In this episode of Flanigan’s Eco-Logic, Ted speaks with Andy Lipkis, Founder of TreePeople, who served as President for five decades. He is currently a Project Executive at Accelerate Resilience LA (ARLA). Andy is a pioneer of urban and community forestry, urban watershed management, and urban climate resilience, dedicating his life to healing the environment while improving the lives of individuals and communities.
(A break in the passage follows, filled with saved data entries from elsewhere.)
{"formula": "the reaction SiHOCH(CH2N(CH3)2)(CH3)* → SiOCH(CH2N(CH3)2)(CH3)* + H* on Si-terminated NiSi2(111)", "xc": "harmonic transition-state theory on optB88-vdW//rev-vdW-DF2", "remark": "the same calculation in rev-vdW-DF2 missed its lab check on barriers", "log10 of the forward rate constant in s⁻¹ at 200 °C": 10.7, "log10 of the forward rate constant in s⁻¹ at 300 °C": 11.2, "log10 of the forward rate constant in s⁻¹ at 400 °C": 11.5, "common logarithm of the rate constant of the back reaction in s⁻¹ per site, at 300 °C and unit coverages": 9.8}
{"formula": "amorphous InGaZnO4 quenched at 3 K/ps", "case": "Zn atom (bonded to 5 O at 1.97 to 2.13 Å), sample 4, generated by quenching, no defect introduced", "xc": "r²SCAN with semicore states", "remark": "such values missed their lab check; a learned potential made the glass; the sign means little, as η is near 1", "⁶⁷Zn quadrupole coupling C_Q (eQV_zz/h) [MHz]": 13.0}
{"formula": "(3 NH2 + 1 NH3) per 4 top Al atoms on AlN(0001)", "case": "reaction Mo(MeCp)(CO)2(NO) → Mo(MeCp)(CO)(NO)* + CO (Mo(MeCp)(CO)2(NO) = dicarbonyl(methylcyclopentadienyl)(nitrosyl)molybdenum), 1.00 nm² of surface per supercell", "xc": "r²SCAN+rVV10", "remark": "the polar slab has an unscreened field", "q_B(reacting N, TS) from Bader charge analysis [e]": -1.54, "q_B(reacting Mo, TS) from Bader charge analysis [e]": 1.50, "q_B(reacting C, TS) from Bader charge analysis [e]": 1.05}
{"formula": "amorphous SiO2 surface with Si-CH3 species at an areal density of 4.1 nm⁻²", "case": "Cl atom (bonded to Al; one of 3 alike) of intact adsorbed AlCl3, adsorption density 0.69 nm⁻²", "xc": "HSE06 ΔSCF on r²SCAN+rVV10 geometries", "remark": "its lab check passed, but had no case like this; one small patch, and a learned potential made the glass", "Cl 2p3/2 binding energy (referenced to the vacuum level of the adsorbate-free surface, calibrated to one measured line) [eV]": 203.81}
{"formula": "reaction RuCl(CO)3(g) + e⁻ → RuCl(CO)2(g) + CO⁺(g) + 2e⁻", "xc": "B2GP-PLYP-D3(BJ)//ωB97X-D3(BJ)", "remark": "not checked against measurements", "thermochemical threshold at 0 K [eV]": 15.26}
{"formula": "CaF2", "sg": "Fm-3m", "case": "lithium incorporated on the calcium sublattice", "xc": "r2SCAN", "number of unpaired spins in charge state +1": 0.0, "number of unpaired spins in charge state 0": 1, "number of unpaired spins in charge state -1": 0.0, "Li site-projected magnetic moment inside the PAW augmentation sphere, defect charge 0 [Bohr magnetons]": 0.00}
{"formula": "fluorinated wurtzite ZnO(0001), with 5.6 bridging F per nm²", "case": "surface O atom (bonded to 4 Zn; 2.0 Å below the surface's top heavy atom; one of 6 alike)", "xc": "HSE06 ΔSCF on r²SCAN+rVV10 geometries", "remark": "its lab check passed, but had no case like this; the slab has an unscreened polarization field", "O 1s photoelectron peak position on a vacuum-referenced binding-energy scale calibrated with one experimental line [eV]": 535.70}
{"formula": "fluorinated α-Al2O3(0001) with 10.2×10¹⁴ F/cm²", "case": "reaction Al* + 3 F* + 3 HNMe2(g) → Al vacancy + Al(NMe2)3(g) + 3 HF(g) at a top Al atom (originally bonded to 3 F and 3 O), rebuilt surface, 1.37 nm² simulation cell", "xc": "r²SCAN+rVV10", "remark": "this method missed its lab check on which materials etch; the starting site has a lower form; the surface has many rebuilt forms, and lower ones may exist", "overall reaction energy, normalized per atom removed [eV]": 7.90}
{"formula": "Co + Ru system (two neutral atoms in free space)", "case": "unrestricted formalism, lowest electronic state obtained", "xc": "scalar-relativistic Hartree-Fock", "remark": "unlike r2SCAN's", "number of spin-up minus spin-down electrons with the atoms 1.4 Å apart": 3, "number of spin-up minus spin-down electrons with the atoms 1.6 Å apart": 5, "number of spin-up minus spin-down electrons with the atoms 1.8 Å apart": 7, "number of spin-up minus spin-down electrons with the atoms 2 Å apart": 7}
{"formula": "gas-phase dissociative electron attachment e⁻ + SeH(OtBu) → Se(OtBu) + H⁻", "xc": "ωB97M-V//ωB97X-D3(BJ)", "remark": "not checked against measurements", "thermochemical threshold at 0 K [eV]": 2.13}
{"formula": "isolated Mo adatom on W(110) with 25% Pd in the top layer", "xc": "r²SCAN+rVV10", "remark": "the added element's arrangement is assumed", "energy change for site exchange with a surface atom [eV]": -1.739}
{"formula": "NH2/NH-terminated amorphous Si3N4 (4.3 NH2/nm², 4.3 NH/nm²)", "case": "reaction [C4H7O2]* + Ru(EtCp)2 → EtCp* + [C4H7O2]Ru(EtCp) (Ru(EtCp)2 = bis(ethylcyclopentadienyl)ruthenium) at a full inhibitor layer of butanoic acid (bound by nPrCOOH + NH2* → C4H7O2* + NH3; 4.3 per nm²), less one molecule per cell,, 1.16 nm² of surface per supercell", "xc": "optB88-vdW//r²SCAN+rVV10", "remark": "not checked against measurements; from a constrained structure, not a true saddle; its edge-sharing tetrahedra may be unusually reactive; one patch of a glass that a learned potential made; the slab has a lower form", "ΔE‡ relative to the separated reactants [eV]": 4.20, "surface reaction barrier starting from the adsorbed state [eV]": 5.21}
{"formula": "gas-phase dissociation NiCl2(NCMe) → NiCl2 + MeCN", "case": "NCMe: acetonitrile", "xc": "B2GP-PLYP-D3(BJ)//ωB97X-D3(BJ)", "remark": "not checked against measurements", "bond dissociation energy D_0 [eV]": 1.00}
{"formula": "Si(100) (2×1) reconstructed surface with every dimer atom capped by one H", "case": "reaction pyridine → C5H5N* (in which the surface's Si-Si bond parts), 1.18 nm² of surface per supercell", "xc": "r²SCAN+rVV10", "remark": "not checked against measurements", "reaction energy from the separated reactants to the adsorbed products [eV]": -0.10}
{"formula": "C_i at the asymmetric 22° GB (10 -9 -1 7)/(5 -11 6 7), hcp Ru", "case": "MLIP stability rank 96/101 (rank 1 most stable), solute coverage 0.84 atoms/nm²", "xc": "r2SCAN", "shortest C–Ru interatomic distance [Å]": 1.86, "Q_Bader of solute C [e]": -0.73, "volume of the Voronoi polyhedron around the C solute [Å^3]": 9.6}
{"formula": "BHN(CH3)2(ads) → BN(CH3)2(ads) + H(ads) on the Mo(111) surface", "xc": "rev-vdW-DF2", "remark": "not checked against measurements", "reaction energy E_rxn, non-interacting separate adsorbates [eV]": -0.13}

Andy grew up in southwest LA and began planting trees to rehabilitate smog and fire damaged Los Angeles–area forests when he was 15 years old. At 18, he founded TreePeople, bringing together people, trees, and forest-inspired ‘green infrastructure’ to protect cities against droughts and floods, prevent water and air pollution, and mitigate and adapt to climate change. TreePeople’s work in LA provided a model for environmental, economic, and social sustainability in cities everywhere. He created a greener future for Los Angeles by inspiring people, along with their local governments, to plant and care for trees and harvest and conserve the rain. Since its founding, TreePeople volunteers have been responsible for the planting of more than 2 million trees and counting. Its environmental education program reaches more than 200,000 students per year, with millions of children touched over the decades.

With climate change impacts already creating a chronic emergency for cities around the world, Andy’s work has demonstrated promising new ways for individuals, communities and government agencies to collaboratively reshape urban tree canopy and water infrastructure to save lives and grow a more livable future.

After retiring from TreePeople in 2019, Andy launched Accelerate Resilience LA, a fiscally sponsored project of Rockefeller Philanthropy Advisors to inspire and enable people and local governments to equitably accelerate climate resilience in Los Angeles. He shares with Ted that his personal mission is to inform, inspire, engage, and support people and communities to participate in restoring the healthy functioning of an ecosystem so it can abundantly provide life support services. He highlights the power of individuals and communities to make a positive impact, and the great need that exists to heal our environment.